The department’s legal campaign had already undergone head-snapping changes in strategy this month. Department lawyers first said they were abandoning the case in the face of a Supreme Court ruling blocking the question, only to reverse course a day later and say they were exploring a “legally available path” to restoring the question on orders of Mr. Trump.
But that handed opponents of the citizenship question a legal opening: In a motion in Judge Furman’s court last week, they argued that the government had repeatedly said the lawsuit had to be resolved by June 30, when the printing of the 2020 census forms had to begin. The department’s announcement that it would continue to press for the question in July belied that explanation, opposition lawyers said.
They also suggested that the administration had set a false deadline for resolving the case to keep opponents from uncovering evidence that the citizenship question had been driven by a desire to help the Republican Party gain power when census figures are used to draw new political boundaries in 2021. The challengers said they would pursue sanctions against the defense for its conduct.
The Justice Department announced the switch in legal teams two days later on Friday. While the department has not explained the change, multiple people familiar with the case have said that the lawyers resigned from the lawsuit out of ethical concerns and a belief that the suit was unwinnable.
Those people have said that many of the lawyers did not see a path forward on the case, given that any argument would most likely contradict statements made in district courts and the Supreme Court that the administration had to have a decision by June 30.

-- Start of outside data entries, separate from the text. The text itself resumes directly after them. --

amorphous Zr₄Si₂₀Se₇₆ was studied in ML-r2SCAN+rVV10 (remark: a learned potential made the glass), where its Young's modulus equals 12.6 GPa.
Within ML-r2SCAN+rVV10, amorphous Si₀.₆₃Ba₀.₁₈B₀.₁Hf₀.₀₉O₀.₇₀₈N₀.₇₀₈ (remark: a learned potential made the glass) is found to have a Young's modulus of 96 GPa.
amorphous 45PbO·25HfO₂·22SiO₂·8TiO₂ was studied in ML-r2SCAN+rVV10 (remark: a learned potential made the glass), where its Young's modulus equals 55 GPa.
amorphous Ge58Y33Hf9 oxide was studied in ML-r2SCAN+rVV10 (remark: a learned potential made the glass), where its Young's modulus equals 91 GPa.
Within ML-r2SCAN+rVV10, amorphous Sr₃₆C₂₈H₃₆ (2.325 g/cm3) (remark: a learned potential made the glass) is found to have a Young's modulus of 58 GPa.
amorphous 78.6Al₂O₃·21.4CaO was studied in ML-r2SCAN+rVV10 (remark: a learned potential made the glass), where its Young's modulus equals 137 GPa.
amorphous Ti₀.₄₇Al₀.₃₆Y₀.₁₇O₁.₁₁₆N₀.₄₁₃ was studied in ML-r2SCAN+rVV10 (remark: a learned potential made the glass), where its Young's modulus equals 145 GPa.
Within ML-r2SCAN+rVV10, amorphous Ge14Si11As7Se68 (remark: a learned potential made the glass) is found to have a Young's modulus of 13.0 GPa.
Within ML-r2SCAN+rVV10, amorphous In₁₃Sb₁₅Te₁₈Se₅₄ (remark: a learned potential made the glass) is found to have a Young's modulus of 22.7 GPa.
amorphous 29.5La₂O₃·25.6Y₂O₃·23.3BaO·21.7SiO₂ was studied in ML-r2SCAN+rVV10 (remark: a learned potential made the glass), where its Young's modulus equals 76 GPa.
Within ML-DFT-r2SCAN, amorphous Ni₄₉Co₃₄B₁₇ (remark: a learned potential made the glass; the modulus is about 15% above a fully relaxed glass's) is found to have a Young's modulus of 144 GPa.
Within ML-r2SCAN+rVV10, amorphous Ga₁₄Al₈Se₇₈ (remark: a learned potential made the glass) is found to have a Young's modulus of 19.7 GPa.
The neutral point defect Vac_Se in orthorhombic Rb2AgNbSe4 (Fddd) (Se-rich chemical potentials) was studied in ML-r2SCAN+rVV10, where its defect formation energy equals 3.12 eV.
The neutral point defect Vac_Li in monoclinic Li2Mg2AlInS6 (C2) (Li-rich chemical potentials) was studied in ML-r²SCAN, where its defect formation energy equals 4.06 eV.
A neutral P vacancy in P2S2O9 (Pnma) (P-rich) was studied in ML-r²SCAN, where its defect formation energy equals 9.85 eV.
Within ML-r²SCAN, the neutral point defect Vac_Ru in hexagonal Fe2RuGa (P63mc) (Ru-rich chemical potentials) is found to have a defect formation energy of 0.91 eV.
The neutral point defect Vac_Si in tetragonal barium thiosilicate (I4/mmm) (Si-rich chemical potentials) was studied in ML-r2SCAN+rVV10, where its defect formation energy equals 4.02 eV.
The neutral point defect Vac_O in monoclinic lithium potassium tungstate (Cc) (O-rich chemical potentials) was studied in ML-r²SCAN, where its defect formation energy equals 5.18 eV.
Within ML-r²SCAN, the neutral point defect Vac_Sc in rhombohedral Gd2Sc4Mn4Zn2O15 (R3m) (Sc-rich chemical potentials) is found to have a defect formation energy of 7.95 eV.
The neutral point defect Va_N in hexagonal V4ZnCo3Ge2N3 (P63/mmc) (N-rich chemical potentials) was studied in ML-r²SCAN, where its defect formation energy equals 2.10 eV.
The neutral point defect Vac_Cd in rhombohedral Cd2OS (R3m) (Cd-rich chemical potentials) was studied in ML-r2SCAN+rVV10, where its defect formation energy equals 3.59 eV.
Within ML-r²SCAN, the neutral point defect Va_Fe in monoclinic V2FeRuSb2 (Pm) (Fe-rich chemical potentials) is found to have a defect formation energy of 1.79 eV.
Within ML-r²SCAN, the neutral point defect Vac_C in triclinic C2H3AgN3O4Re (P-1) (C-rich chemical potentials) is found to have a defect formation energy of 1.44 eV.
Within ML-r²SCAN, a neutral Sb vacancy in Cs2TlSb (P21/m) (Sb-rich) is found to have a defect formation energy of 2.03 eV.
Within ML-r²SCAN, the neutral point defect Vac_Ti in cubic Ti2CrPd (Fm-3m) (Ti-rich chemical potentials) is found to have a defect formation energy of 2.23 eV.
The neutral point defect Vac_Te in rhombohedral Y2RhTe (R3m) (Te-rich chemical potentials) was studied in ML-r²SCAN, where its defect formation energy equals 3.51 eV.
Within ML-r²SCAN, the neutral point defect Vac_S in orthorhombic Zn5As2S10 (C222) (S-rich chemical potentials) is found to have a defect formation energy of 0.90 eV.
Within ML-r²SCAN, a neutral N vacancy in Mo4N2H (R3m) (N-rich) is found to have a defect formation energy of 1.72 eV.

Estimates, from a fitted model

compound | ML-estimated elastic constant c12 [GPa]
LiBrO₃ | 19
Rb₂AgBiCl₆ | 21
NbNi₂O₂C | 150
GeIF | 12
SrZrB₂Rh₂ | 90
Ca₅As₃BrO₁₂ | 47
F2Pt | 110
Ag₃Cu | 100
Ti0.91Ta0.09 | 90
Mo₀.₁₁Pt₀.₈₉ | 220
S₂Ti₀.₉Zr₀.₁ (P3̄m1, No. 164) | 33
Fe₀.₂₃Re₀.₇₇ | 240
Fe₂Ge (P3̄m1, No. 164) | 120
GaAsS₄ | 2.1
V₀.₈Co₀.₂ | 140
HoNiBC | 120
W0.0384Ti0.9216V1.92Mo0.12 | 120
Rb₃Al₂Br₉ | 6.5
ReTaV | 190
NdNi₄B₄ | 130
Y₁.₅₅In₀.₄₅O₃ | 100
Ga₀.₀₈Ge₀.₉₂B₄.₂ | 59
LiBi₃P₅ | 30
NdSn₃Pt₅ | 110
Ca₂.₉₉Mg₀.₀₁Fe₁.₉₉Al₀.₀₁Si₃O₁₂ | 90
Pd0.0023Te0.9977 | 8
SnZn₂ | 42
Ca0.081Mg0.069Al1.9Fe2.905Si3Ru0.02O12 | 110
Al₀.₉₉Ga₀.₀₁Sb | 44
PrPt₃ | 130
Ge₀.₉Sb₀.₁ | 39
La₂₁Mn₈Sn₇Ge₁₂ | 27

# Values estimated by a neural network

ML-r²SCAN run on InRhLa [P-62m, No. 189] finished: G = 26.2 GPa
ML-r²SCAN run on Nb2Y12P3S13 [I4/mmm, No. 139] finished: G = 54 GPa
ML-r2SCAN+rVV10 run on Zn16Hg7AuSe16S8 [P1, No. 1] finished: G = 20.4 GPa
ML-r²SCAN run on Mg3Ag2 [I4/mmm] finished: G = 28.9 GPa
ML-r²SCAN run on Ga2Ca9N8 [P213, No. 198] finished: G = 41.2 GPa
ML-r²SCAN run on SnPd5La [P4/mmm, No. 123] finished: G = 38.1 GPa
ML-r²SCAN run on InTaZr8S6N [C2/m, No. 12] finished: G = 64 GPa
ML-r²SCAN run on In5Pd4Ir [Cmmm, No. 65] finished: G = 36.2 GPa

Q: What does ML-r2SCAN give for ScZr2IrPt2Si3 (Amm2)?
A: The C11 is 281 GPa.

Formula  Theory  Remark  Electron Schottky barrier [eV]
film of TaSi$_{2}$ on c-BN (001)  ML-r2SCAN with HSE06 band edges  this method failed a lab check  2.94
film of Cu$_{2}$Sb on Ge (110)  ML-r2SCAN with HSE06 band edges  this method failed a lab check  0.59
ScNi2 on InP(001)  ML-r2SCAN with HSE06 band edges  this method failed a lab check  0.15
CaAl2 on diamond(001)  ML-r2SCAN with HSE06 band edges  this method failed a lab check  4.32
ML-r2SCAN+rVV10 predicts that GaSb3S6 (Cmc21) has an electron band mass of 0.72 m_0.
formula & symmetry & method & remark & top optical phonon [cm⁻¹] \\
\hline
monoclinic ordered Ba$_{0.75}$Sr$_{0.25}$Y$_{2}$CuO$_{5}$ & Pm, #6 & ML-DFT (r2SCAN) & without LO-TO splitting & 647 \\
tetragonal NaBiTe$_{2}$ & I4$_{1}$/amd, #141 & ML-DFT (r2SCAN) & without LO-TO splitting & 146 \\
monoclinic Nd$_{5}$As$_{2}$O$_{10}$Cl & C2/m, #12 & ML-hybrid DFT (HSE06) & without LO-TO splitting & 780 \\
triclinic C$_{30}$H$_{30}$CoN$_{4}$O$_{10}$ & P$\bar{1}$, #2 & ML-r²SCAN+rVV10 & without LO-TO splitting & 3469 \\
orthorhombic Zn$_{2}$CdTeS$_{2}$ & Cmc2$_{1}$, #36 & ML-r²SCAN+rVV10 & without LO-TO splitting & 308 \\
Sr3In2As4 & C2/c & ML-r²SCAN+rVV10 & without LO-TO splitting & 221 \\
monoclinic Li$_{2}$AgH$_{9}$C$_{6}$N$_{12}$ & C2/c, #15 & ML-r²SCAN+rVV10 & without LO-TO splitting & 3494 \\
AgAlAs2Se6 & R-3 & ML-r²SCAN+rVV10 & without LO-TO splitting & 321 \\
tetragonal La$_{3}$Y$_{2}$Al$_{5}$Ni$_{12}$Pd$_{18}$ & P4/mmm, #123 & ML-DFT (r2SCAN) & without LO-TO splitting & 326 \\
MgAu2HfO4 & P3221 & ML-DFT (r2SCAN) & without LO-TO splitting & 717 \\
monoclinic SrAl$_{2}$Bi$_{4}$Au$_{14}$ & P2/m, #10 & ML-DFT (r2SCAN) & without LO-TO splitting & 273 \\
cubic NiV$_{2}$S$_{4}$ & Fd$\bar{3}$m, #227 & ML-r²SCAN+U & without LO-TO splitting & 395 \\
Sr3Ga3TaTi2O14 & P321 & ML-r²SCANh & without LO-TO splitting & 842 \\
orthorhombic Ga$_{7}$Ag$_{5}$As$_{2}$Se$_{8}$O$_{8}$ & P2$_{1}$2$_{1}$2$_{1}$, #19 & ML-r²SCAN+rVV10 & without LO-TO splitting & 755 \\
AgNaHgSiSe4 & P21/c & ML-DFT (r2SCAN) & without LO-TO splitting & 435 \\
monoclinic Mg$_{8}$Te$_{2}$Se$_{4}$SO & P2$_{1}$, #4 & ML-r²SCAN+rVV10 & without LO-TO splitting & 470 \\
triclinic Ba$_{7}$ZrTa$_{16}$O$_{48}$ & P1, #1 & ML-DFT (r2SCAN) & without LO-TO splitting & 888 \\
rhombohedral Zn$_{3}$In$_{2}$Se$_{6}$ & R3, #146 & ML-r²SCAN+rVV10 & without LO-TO splitting & 237 \\
rhombohedral ordered LaGa$_{0.5}$Al$_{0.5}$O$_{3}$ & R$\bar{3}$, #148 & ML-DFT (r2SCAN) & without LO-TO splitting & 743 \\
SrZrSeO6 & P312 & ML-DFT (r2SCAN) & without LO-TO splitting & 692 \\
LiPaRh4S3O6 & C2 & ML-DFT (r2SCAN) & without LO-TO splitting & 692 \\
orthorhombic Ca$_{3}$Cd$_{2}$As$_{2}$Se$_{2}$ & Pnnm, #58 & ML-DFT (r2SCAN) & without LO-TO splitting & 243 \\
monoclinic SiPN$_{3}$ & P2$_{1}$, #4 & ML-DFT (r2SCAN) & without LO-TO splitting & 1286 \\
Mg3Ti2O5(OH)4 & P31m & ML-r²SCAN+rVV10 & without LO-TO splitting & 3608 \\
orthorhombic Tb$_{2}$TeSe$_{2}$ & Immm, #71 & ML-HSEsol & without LO-TO splitting & 190 \\
orthorhombic Cs$_{3}$WH$_{7}$ & Fmm2, #42 & ML-DFT (r2SCAN) & without LO-TO splitting & 1815 \\
monoclinic Ag$_{2}$Ga$_{2}$AlO$_{5}$(OH) & P2$_{1}$/m, #11 & ML-DFT (r2SCAN) & without LO-TO splitting & 2368 \\
triclinic InZr$_{3}$N$_{5}$ & P$\bar{1}$, #2 & ML-DFT (r2SCAN) & without LO-TO splitting & 729 \\
monoclinic Ga$_{4}$V$_{2}$O$_{9}$ & C2/c, #15 & ML-DFT (r2SCAN) & without LO-TO splitting & 766 \\
orthorhombic AgInBr$_{4}$ & P2$_{1}$2$_{1}$2$_{1}$, #19 & ML-r²SCAN+rVV10 & without LO-TO splitting & 228 \\
triclinic Zn$_{2}$Ge$_{9}$TeS$_{15}$O & P$\bar{1}$, #2 & ML-r²SCAN+rVV10 & without LO-TO splitting & 550 \\
monoclinic Sr$_{2}$(TeO$_{3}$)(TeO$_{4}$) & Cm, #8 & ML-DFT (r2SCAN) & without LO-TO splitting & 775 \\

# Values estimated by a neural network for real and hypothetical materials (not calculations)

[ML-r2SCAN+rVV10 with HSE06 band edges] 1L BiOBr supported on AuIn2 (111) (remark: this method failed a lab check): Φ_Bn = -0.41 eV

But were that explanation given to Judge Furman, it would undermine any future arguments made by the Trump administration as it continues to find a way to put the citizenship question onto the census.
“They are absolutely in a bind,” said Neal Katyal, a partner at Hogan Lovells and the former acting solicitor general. “They can’t answer the question without gutting what Trump and Barr are trying to do. They can try to avoid being forthcoming, which is increasingly the modus operandi of Trump’s Justice Department. But that move will fail in the courts, as today’s decision indicates.”